Bahar
Bahar

Reputation: 824

Efficiently compute the number of shortest path for a graph with 23000000 nodes using igraph

I am trying to compute the number of shortest path between 2 nodes which in the distance 2 of each other in a sparse graph which contains 23000000 vertices and around 9 X 23000000 edges. Right now I am using

for v,d,parent in graph.bfsiter(source.index, advanced=True):
        if (0 < d < 3):

to loop through the nodes which are within distance 2 of the source node (I need the nodes which are in distance 1 but I don't need to compute all shortest path for them). And then I use:

len (graph.get_all_shortest_paths(source,v));

to get the number of all shortest paths from source to v (where v is the node that bfsiter gives me which has the shortest distance 2 from the source).

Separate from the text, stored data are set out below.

Surrogate-model predictions for known or invented materials

crystal & symmetry & system & theory & remark & result \\
\hline
In$_{0.9375}$Ga$_{0.0625}$As$_{0.0625}$P$_{0.9375}$–Cd$_{0.375}$Mg$_{0.625}$S$_{0.875}$Se$_{0.125}$ heterointerface grown on Ge(110) & - & - & ML-HSE06 + SOC & this method failed a lab check & valence-band edge of In$_{0.9375}$Ga$_{0.0625}$As$_{0.0625}$P$_{0.9375}$ above that of Cd$_{0.375}$Mg$_{0.625}$S$_{0.875}$Se$_{0.125}$ 1.6 eV \\
VPd3 & I4/mmm & Pd and V on each other's sites, charge: 0 & ML-r2SCAN & - & site-exchange energy for two neighboring atoms 0.5 eV \\
RhBiSe & P213 & - & ML-r2SCAN & - & direction-averaged phonon thermal conductivity of the isotopically pure crystal at room temperature from the Boltzmann transport equation with r2SCAN 11 W/(m K) \\
As4 Ga1 La2 Pt3 & #115 & - & ML-r2SCAN & - & predicted VBM–CBM gap 0.0 eV \\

Crystal & Space group & Method & Remark & Result \\
\hline
amorphous S75Ca25 oxide & - & ML-r²SCAN+rVV10 & a learned potential made the glass & mass density ρ$_m$ 2.95 g cm⁻³ \\
amorphous Mg$_{0.52}$Si$_{0.4}$Al$_{0.08}$O$_{1.44}$ & - & ML-DFT (r2SCAN) & a learned potential made the glass & predicted E$_g$ including tail states 4.19 eV \\
LiI (100)/SiS$_2$ (010) stack & - & ML-r²SCAN+rVV10 with HSE06 band edges & - & band offset VBM(film) − VBM(substrate) 1.00 eV \\
NaScGe2S6 & Pmn21 & ML-r²SCAN+rVV10 & - & predicted E$_{gap}$ 2.33 eV \\
Cu2ZnTi2Ta2O12 & P1 & ML-r²SCAN+U & - & hole eff. mass 6.1 mₑ \\
SnO$_2$ (101) (rutile structure) with a Cu (111) overlayer & - & ML-r²SCAN+rVV10 & this method failed a lab check & work of separation (WoS) 1.75 J m-2 \\
LaAg2BiO2S2 & P4mm & ML-hybrid DFT (HSE06) & - & ion-clamped dielectric constant 7.18 \\
BaTe$_3$ (100)/CuInS$_2$ (110) stack & - & ML-r²SCAN+rVV10 with HSE06 band edges & - & band offset VBM(film) − VBM(substrate) -0.22 eV \\
Nb$_3$Os/GaAs (110) Schottky contact & - & ML-DFT (r2SCAN) & - & interface energy per unit area 0.87 J m-2 \\
monolayer WSi2N4 on IrO2(110) & - & ML-r²SCAN+rVV10 with HSE06 band edges & this method failed a lab check & n-type Schottky barrier 2.16 eV \\
TiAlZn$_2$Pd$_5$ & I4/mmm & ML-DFT (r2SCAN) & - & plasma frequency 4.11 eV \\
BiOCl monolayer on a VTe$_2$ electrode & - & ML-r²SCAN+rVV10 with HSE06 band edges & this method failed a lab check & n-type Schottky barrier 0.18 eV \\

Cd₅Al₆O₁₄ in Cmc2₁ was studied in ML-r²SCAN, where its predicted VBM–CBM gap equals 2.5 eV.
Within ML-r²SCAN, samarium sesquitelluride (Sm₂Te₃) in Immm is found to have an electronic dielectric permittivity ε_el (r2SCAN meta-GGA) of 8.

Estimates, from a fitted model

For each compound: ML-estimated bulk modulus [GPa]; ML-estimated elastic modulus [GPa]; ML-estimated enthalpy of formation [eV/atom]; ML-estimated atomic volume [Å³]; ML-estimated total thermal conductivity [W m⁻¹ K⁻¹]
Ba2C3, 36.2, 34.1, -0.16, 24, 2.56
BaMn2Bi9 (P6/mmm), 37.2, 39.8, -0.20, 30, 4.74
orthorhombic Er6Bi2Rh (Imm2), 64, 78, -0.74, 27, 2.86
Dy2HgSe4, 62, 55, -1.56, 27, 1.16
CeRu4Ge12, 130, 182, -0.35, 17.0, 2.71
Cr0.8Mo0.2O2, 206, 269, -2.16, 9.9, 7.7
FeSnS (Pca21), 86, 142, -0.38, 17.1, 3.89
LaCa2O4, 105, 139, -3.35, 15.2, 2.59
Mg3P, 48.3, 79, -0.45, 21, 19.8
NiTi0.97V0.03F6, 19.5, 64, -3.07, 12.7, 2.92
Hg3MgNb2O9, 126, 122, -1.96, 12.8, 1.42
hexagonal Fe2GaC (P63/mmc), 180, 220, -0.07, 10.8, 13.6
Ti0.47Nb0.53, 132, 70, -0.04, 17.7, 15.3
Y2AlC, 84, 125, -0.54, 21, 12.7
Ni4As5, 123, 137, -0.30, 14.8, 18.7
CoSbTe, 99, 163, -0.26, 21, 5.4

Estimates, from a fitted model

Columns: ML-estimated band gap E_g [electron volts]; ML-estimated melting temperature [K]; ML-estimated coefficient of thermal conductivity [W/(m K)]; ML-estimated enthalpy of formation [eV atom⁻¹]; ML-estimated Young modulus [gigapascals]
SrCoSO: 1.4 1700 2.60 -1.85 88
CsZn4In4.6Ga0.4Te12: 1.6 1100 0.99 -0.53 37.4
Ba4Bi3S8Cl: 1.4 1400 0.59 -1.47 53
GaFeSe3: 1.2 1100 2.96 -0.58 51
HfP2S9: 2.4 860 1.69 -0.65 27.8
Sb2Ni4S9: 0.80 1000 2.99 -0.40 80
Ce0.1Fe0.9PbO2.62: 2.1 1300 2.62 -1.59 100
SnSbIrO6: 2.1 1700 15.9 -1.50 241
GaN0.6As0.4: 1.4 1600 14.4 -0.43 178
Al1.4Ga1.6Si0.0003N3: 4.5 2300 43.2 -1.17 299
EuCdGe0.6Sn0.4Se4: 2.0 1200 0.85 -1.07 44.9
Er2Si2O6.3Se0.7: 4.8 1900 3.09 -3.39 155
NdV2Cd2CoO10: 2.0 1500 1.99 -2.29 106
SnTe0.99Ge0.01: 0.22 1000 3.14 -0.31 59
GaTe3Tl4: 0.53 840 0.462 -0.33 32.0
Rb2MgGe3Se8 (P212121): 2.1 850 0.67 -0.80 27.4
PO2: 6.6 610 5.0 -2.17 43.7
O(NSiSe)2: 2.8 880 4.15 -1.00 48.6
IrS: 0.8 1700 32.4 -0.36 183
As5Se8: 1.9 650 1.40 -0.17 34.1
SrHoCuS3: 2.5 1600 1.57 -1.92 85
RbCo3(BiO3)4: 1.4 1200 1.83 -1.30 88
CeErTe3: 0.67 1700 0.78 -1.61 61
Rb2Hg3Ge2O8: 3.0 1000 1.25 -1.37 51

orthorhombic MnPd2Pt (Pmmn, no. 59), (111)-oriented surface by ML-r²SCAN => work function 4.65 eV
VCo2Zr (I-4m2) by ML-r²SCAN => bulk modulus 159 GPa
hexagonal Ti (P6_3/mmc, no. 194), isolated Si solute atom by ML-r²SCAN => heat of solution from its element -1.37 eV
two-layer CrPS3 slab by ML-r2SCAN+rVV10 (remark: this method failed a lab check) => work of separation 0.270 J/m²
rhombohedral LiRhO2(0001) contacted by hexagonal Sc5Ge3(10-10) by ML-r2SCAN+rVV10 with HSE06 band edges (remark: this method failed a lab check) => electron barrier 0.61 eV
Pm-3n Nb3Te(110) on Fm-3m HoS(100) by ML-r2SCAN+rVV10 (remark: this method failed a lab check) => work of separation 2.23 J/m²
glassy 73.9SiO2-13.6Al2O3-12.5SrO (mol%) by ML-r²SCAN (remark: a learned potential made the glass) => static dielectric constant 5.61
rhombohedral YSbSe3 (R3m, no. 160), interchange of one Y atom and one Se atom, charge: 0 by ML-r2SCAN+rVV10 => energy to exchange two nearby atoms 5.63 eV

According to ML-r²SCAN, Al at infinite dilution in copper (Cu) has a solution enthalpy referenced to the pure solute element of -0.76 eV.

ML-DFT (r2SCAN) predicts that a pair of Mg_Mn and Mn_Mg antisite defects in Mn3Mg (P4/mmm) (charge: 0) has a defect formation energy E_form of a closely spaced antisite pair of 0.1 eV. ML-DFT (r2SCAN) predicts that a pair of B_Al and Al_B antisite defects in Al2B (P21/c) (charge: 0) has a defect formation energy E_form of a closely spaced antisite pair of 3.1 eV. ML-r2SCAN+rVV10 predicts that U/Te site exchange in rubidium barium uranium telluride (Rb3Ba2UTe6) (C2/m) (charge: 0) has a defect formation energy E_form of a closely spaced antisite pair of 5.2 eV. ML-DFT (r2SCAN) gives a pair of Ag_Pd and Pd_Ag antisite defects in Y3Zn3PdAg2 (P-62m) (charge: 0) a defect formation energy E_form of a closely spaced antisite pair of 0.1 eV. ML-DFT (r2SCAN) gives a pair of Co_In and In_Co antisite defects in Dy2Co2In (Cmmm) (charge: 0) a defect formation energy E_form of a closely spaced antisite pair of 1.5 eV. ML-DFT (r2SCAN) predicts that a pair of As_Sn and Sn_As antisite defects in Sn4As3 (C2/m) (charge: 0) has a defect formation energy E_form of a closely spaced antisite pair of 0.7 eV. ML-DFT (r2SCAN) gives a pair of Ni_Al and Al_Ni antisite defects in Ni5Al6O14 (Cmmm) (charge: 0) a defect formation energy E_form of a closely spaced antisite pair of 0.5 eV. ML-DFT (r2SCAN) gives a pair of La_N and N_La antisite defects in zinc-blende LaN (charge: 0) a defect formation energy E_form of a closely spaced antisite pair of 8.4 eV. ML-r2SCAN+rVV10 predicts that a pair of Bi_In and In_Bi antisite defects in TlInBi6S12 (R3) (charge: 0) has a defect formation energy E_form of a closely spaced antisite pair of 0.2 eV. ML-DFT (r2SCAN) predicts that a pair of B_Pt and Pt_B antisite defects in ScPt2B (P6222) (charge: 0) has a defect formation energy E_form of a closely spaced antisite pair of 3.3 eV. ML-DFT (r2SCAN) gives a pair of O_Gd and Gd_O antisite defects in Gd2Mg2O5 (P-1) (charge: 0) a defect formation energy E_form of a closely spaced antisite pair of 8.0 eV. ML-DFT (r2SCAN) predicts that a pair of Ru_Mn and Mn_Ru antisite defects in Ti5Mn4Ru (P4/mmm) (charge: 0) has a defect formation energy E_form of a closely spaced antisite pair of -0.1 eV.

# Predictions of a model fitted to DFT for materials that may not exist (not calculations)

## C6H14ClFO3Cd [No. 2]
ML-r2SCAN+SOC results
r2SCAN-calculated gap including spin-orbit effects: 5.1 eV

## BaZnOTe [No. 186]
ML-r2SCAN+SOC results
r2SCAN-calculated gap including spin-orbit effects: 2.3 eV

## Ge6H8Te4 [P-1]
ML-r2SCAN+SOC results
r2SCAN-calculated gap including spin-orbit effects: 1.2 eV

## AlGa5Te2Au2Se8 [No. 62]
ML-r2SCAN+SOC results
r2SCAN-calculated gap including spin-orbit effects: 1.1 eV

## BaSr3N2H2 [No. 8]
ML-r2SCAN+SOC results
r2SCAN-calculated gap including spin-orbit effects: 1.9 eV

## Ba4N2HBr [R-3m]
ML-r2SCAN+SOC results
r2SCAN-calculated gap including spin-orbit effects: 1.3 eV

## C16H22F4Cl2N2 [No. 2]
ML-r2SCAN+SOC results
r2SCAN-calculated gap including spin-orbit effects: 3.9 eV

## CsN3 [No. 140]
ML-r2SCAN+SOC results
r2SCAN-calculated gap including spin-orbit effects: 4.7 eV

## Na2W3Te3O16 [P-1]
ML-r2SCAN+SOC results
r2SCAN-calculated gap including spin-orbit effects: 3.1 eV

## ZnBe2Se3 [No. 5]
ML-r2SCAN+SOC results
r2SCAN-calculated gap including spin-orbit effects: 3.1 eV

## B12H7Cl2NO6 [No. 7]
ML-r2SCAN+SOC results
r2SCAN-calculated gap including spin-orbit effects: 4.0 eV

## CsAcPuS4 [P21/m]
ML-r2SCAN+SOC results
r2SCAN-calculated gap including spin-orbit effects: 0.5 eV

## Cs3AuAs2 [R-3c]
ML-r2SCAN+SOC results
r2SCAN-calculated gap including spin-orbit effects: 1.1 eV

## C10H7Cl2NO3S [P-1]
ML-r2SCAN+SOC results
r2SCAN-calculated gap including spin-orbit effects: 3.2 eV

## BiB2RhF12 [No. 2]
ML-r2SCAN+SOC results
r2SCAN-calculated gap including spin-orbit effects: 2.4 eV

## Cd21H14N2O3 [No. 4]
ML-r2SCAN+SOC results
r2SCAN-calculated gap including spin-orbit effects: 0.4 eV

## Ra2PbCeO6 [No. 148]
ML-r2SCAN+SOC results
r2SCAN-calculated gap including spin-orbit effects: 2.3 eV

## Cs8Cu8I3Br21 [No. 5]
ML-r2SCAN+SOC results
r2SCAN-calculated gap including spin-orbit effects: 0.6 eV

## GeSe2Hg2 [No. 143]
ML-r2SCAN+SOC results
r2SCAN-calculated gap including spin-orbit effects: 0.7 eV

## TaO(PO4) [No. 62]
ML-r2SCAN+SOC results
r2SCAN-calculated gap including spin-orbit effects: 3.5 eV

## Cs2K3CuSb2 [No. 166]
ML-r2SCAN+SOC results
r2SCAN-calculated gap including spin-orbit effects: 1.5 eV

## C11H8AuCl2N [No. 9]
ML-r2SCAN+SOC results
r2SCAN-calculated gap including spin-orbit effects: 2.5 eV

## Tl5S5Br [Pmn21]
ML-r2SCAN+SOC results
r2SCAN-calculated gap including spin-orbit effects: 1.1 eV

## K2USi4O12 [No. 2]
ML-r2SCAN+SOC results
r2SCAN-calculated gap including spin-orbit effects: 2.6 eV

Properties predicted by machine learning for materials that may not exist.

amorphous 78SiO2–11.6Al2O3–10.4B2O3 (mol%) by ML-r2SCAN+rVV10 (remark: a learned potential made the glass) => mass density ρm 2.23 g cm⁻³
a-Hf17Se83 by ML-r2SCAN+rVV10 (remark: a learned potential made the glass) => mass density ρm 5.47 g cm⁻³
amorphous Zr47Nb31Ta22 alloy by ML-r²SCAN (remark: a learned potential made the glass) => mass density ρm 8.90 g cm⁻³
amorphous 50Al2O3–50P2O5 (mol%) by ML-r2SCAN+rVV10 (remark: a learned potential made the glass) => mass density ρm 2.57 g cm⁻³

# Output of a DFT surrogate for possibly hypothetical materials (not simulated directly)

With ML-r2SCAN, we obtain for Ni3As2Se2 in No. 12 a formation energy of -0.25 eV per atom.

With ML-r2SCAN, we obtain for Ca2Cu3Al2 in Cmcm a B0 of 66 GPa.

With ML-r2SCAN, we obtain for La2AlGa6 in No. 164 a predicted bandgap of 0.00 eV.

With ML-r2SCAN+D4, we obtain for the (001) face of BiSCl (bismuth sulfide chloride) in No. 59 an ionization energy of 6.97 eV.

With ML-r2SCAN, we obtain for U3Mn2Cu4As3S9 in No. 99 a B0 of 75 GPa.

With ML-r2SCAN, we obtain for CuAu3Zn8 in No. 69 a formation energy of -0.13 eV per atom.

Calculations on LaPt12 in I4/mmm with ML-r2SCAN yield a formation energy of -0.30 eV per atom.

With ML-r2SCAN+rVV10, we obtain for R32 Ni3S2(21-31) on R-3m Ba3P2O8(0001) (remark: this method failed a lab check) a work of separation of 0.37 J m⁻².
Estimates, from a fitted model

Columns: ML-estimated energy of formation [eV/atom]; ML-estimated volume per atom V₀ [Å³]
Th3Ni2Pb5F30 = -3.01, 14.2
Y2.93Th0.07Fe5O12 = -2.60, 11.9
Th5Pb3 = -0.49, 31
SrPuO3 = -3.45, 15.5
ThAg3 = -0.16, 21
UPdAg = -0.26, 19.9
Th2MnN3 = -1.59, 14.5
Sr2Pu7 = -0.11, 32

Properties predicted by machine learning for known or invented materials (not first-principles results)

When Fd-3m YNi2(110) on Pnma LaYO3(110) is calculated with ML-r²SCAN+rVV10 with HSE06 band edges (remark: this method failed a lab check), the electron barrier is 2.28 eV. We ran ML-r2SCAN on PbCr₂Se₂S₂ (space group F-43m) (at 300 K) and found that its isotopically pure lattice thermal conductivity is 2.04 W/(m K).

* 3C-Ag(110) contact to cubic MnO(100): ML-r2SCAN+rVV10 with HSE06 band edges (remark: this method failed a lab check) electron barrier height 1.27 eV
* (0001)-oriented Zr₃As₂P surface in P3̄m1, trigonal: ML-r2SCAN surface formation energy 1.72 J m⁻²
* Y₃AgSnS₇ in P6₃, hexagonal, for T = 300 K: ML-r2SCAN isotopically pure lattice thermal conductivity 1.09 W/mK
* amorphous Al46Hf42Y12 oxide: ML-r2SCAN (remark: a learned potential made the glass) ε(0) 14.4
* (110)-oriented CoMnTe₂ surface in C2/c, monoclinic: ML-r2SCAN surface formation energy 0.33 J m⁻²
* TlGaP₂ in P4̄m2, tetragonal, phosphorus on the gallium site, at the defect's most favorable μ limit: ML-r2SCAN with HSE06 band edges (remark: further charges may be stable) formation energy (E_F = E_g/2) 1.49 eV
* IrGa7 in P4/mmm, (112) surface: ML-r2SCAN vacuum work function 4.33 eV
* cubic double perovskite Ba₂ZnUO₆: ML-r2SCAN+U elastic shear modulus 51 GPa
* CeO₂(111) with a Co(0001) overlayer: ML-r2SCAN+rVV10 with HSE06 band edges electron barrier height 0.77 eV
* (100)-oriented Sc₄Pd₂Pb₅ surface in P2/m, monoclinic: ML-r2SCAN vacuum work function 4.28 eV
* Pb₅As₂O₁₂ in C2/m, monoclinic, neutral missing oxygen atom, O-rich chemical potentials: ML-r2SCAN ΔE_f 1.08 eV
* triclinic Cu₄O(AsO₄)₂: ML-r2SCAN (remark: without LO-TO splitting) highest phonon wavenumber at q = 0 (without LO–TO splitting) 880 cm^-1
* α-Ga(001) contact to orthorhombic Sr₂Ge(100): ML-r2SCAN+rVV10 with HSE06 band edges (remark: this method failed a lab check) electron barrier height 0.37 eV
* (112̄2)-oriented La₁₂Co₆Cu surface in P3̄1m, trigonal: ML-r2SCAN vacuum work function 2.68 eV
* Ba₅Ge₂N₆ in C2/c, monoclinic: ML-r2SCAN elastic shear modulus 23.3 GPa
* monolayer antimonene on Mg(0001): ML-r2SCAN+rVV10 W_ad (unrelaxed) 0.48 J m⁻²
Estimates, from a fitted model

# ML-estimated Debye temperature [kelvin]
TaAg7O6: 190
Ca5B6Sn2C6O30: 510
TiPAu: 300
Ba0.1Eu0.9Ge3Pt (I4mm, #107): 250
Ta0.99Nb0.01: 250
Fe1.25Mn7.75S8: 320
TbRhSn5: 230
DyGa2Ir3: 320
Na3TbCr2O6: 550
CaZr2Ge2: 340
Au2Fe2As2OF2: 200
Pt3Si (Pm-3n, #223): 250
NaNi2S2: 310
CdSnSb2 (I-42d): 200
PrZn2 (Fd-3m, #227): 230
SrAsSi3: 370
Ga0.61Ni0.391Fe0.069Co0.93: 370
Pt17Se15 (Pm-3m, #221): 230
Sn2Tl: 120
LaSi1.47Pt0.53: 350
CoC19Se2N4ClO4: 250
Ti3Os4Ge4: 340
LaPt2Sb2 (P4/nmm, #129): 200
Er26Ru8Mg9: 210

Machine-learning estimates for materials that may not exist (not first-principles results):

We ran ML-HSE06 on BaSrAl2Ge2N6 (space group Pmc21) and found that its formation energy is -0.88 eV/atom.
# Surrogate-model predictions

Calculations on BaHf<sub>6</sub>Co<sub>2</sub>Ge<sub>3</sub> (#74) with ML-r2SCAN meta-GGA yield an interband ε2 (1.25 eV) of 23.8.
With ML-r2SCAN meta-GGA, we obtain for SrAgPdIn2 (P4/nmm) an interband ε2 (1.25 eV) of 25.0.
Calculations on TaRhPd<sub>6</sub> (#139) with ML-r2SCAN meta-GGA yield an interband ε2 (1.25 eV) of 48.6.
With ML-r2SCAN meta-GGA, we obtain for MnNiRuGe (#216) an interband ε2 (1.25 eV) of 15.9.
Calculations on Ca<sub>2</sub>IrZn<sub>7</sub> (#115) with ML-r2SCAN meta-GGA yield an interband ε2 (1.25 eV) of 29.9.
With ML-r2SCAN meta-GGA, we obtain for Bi<sub>6</sub>ZnSb (#38) an interband ε2 (1.25 eV) of 57.7.
With ML-r2SCAN+rVV10, we obtain for SrYTe<sub>2</sub> (#166) an interband ε2 (1.25 eV) of 2.12.
With ML-r2SCAN meta-GGA, we obtain for La2Ag4ZnSn3 (P-4m2) an interband ε2 (1.25 eV) of 19.0.
Calculations on Sc8Ag3I4Se (R-3m) with ML-r2SCAN meta-GGA yield an interband ε2 (1.25 eV) of 14.4.
Calculations on Y<sub>3</sub>Sb<sub>2</sub>Te (#164) with ML-r2SCAN+rVV10 yield an interband ε2 (1.25 eV) of 2.59.
Calculations on BiIr2O6 (Cmcm, no. 63) with ML-r2SCAN meta-GGA yield an interband ε2 (1.25 eV) of 6.9.
Calculations on ZrAuNb4 (P2/m) with ML-r2SCAN meta-GGA yield an interband ε2 (1.25 eV) of 44.8.
With ML-r2SCAN meta-GGA, we obtain for Ti<sub>8</sub>V<sub>6</sub>GeSb<sub>3</sub>P (#160) an interband ε2 (1.25 eV) of 31.6.
Calculations on Sr2Zn4RhGe3 (P-4m2) with ML-r2SCAN meta-GGA yield an interband ε2 (1.25 eV) of 17.9.
With ML-r2SCAN meta-GGA, we obtain for BaLaCo (#62) an interband ε2 (1.25 eV) of 25.5.
With ML-r2SCAN meta-GGA, we obtain for Sc2NiB6 (P6/mmm) an interband ε2 (1.25 eV) of 18.0.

However this is taking too long. For example for the graph described above it takes around 1 second to compute the shortest distance for each (source,v).

I was wondering if someone could suggest a more efficient way to compute the number of all shortest paths using igraph

Upvotes: 2

Views: 1180

Answers (1)

Will Beason
Will Beason

Reputation: 3551

Here is an implementation of the answer suggested in the comments. The time consuming part of this code is the graph generation. To run on an already generated/in-memory graph takes very little time.

from igraph import *
import random

# Generate a graph
numnodes = int(1e6)
thegraph = Graph.GRG(numnodes, 0.003)

print("Graph Generated")

# Choose one node randomly and another a distance of 2 away
node1 = random.randint(0, numnodes-1)
node2 = random.sample(set(Graph.neighborhood(thegraph, node1, 2)).difference(
                      set(Graph.neighborhood(thegraph, node1, 1))),1)[0]

# Find the number of nodes in the intersection of the neighborhood
# of order 1.
result = len(set(Graph.neighbors(thegraph, node1)).intersection(
    Graph.neighbors(thegraph, node2)))

print(result)

The intersection of the two neighborhoods is the number of unique paths. A path of length 2 visits 3 nodes. Since we know the start and end point, the only one which may vary is the middle. Since the middle node must be a distance 1 from both of the endpoints, the number of unique middle points is the number of paths of length 2 between the nodes.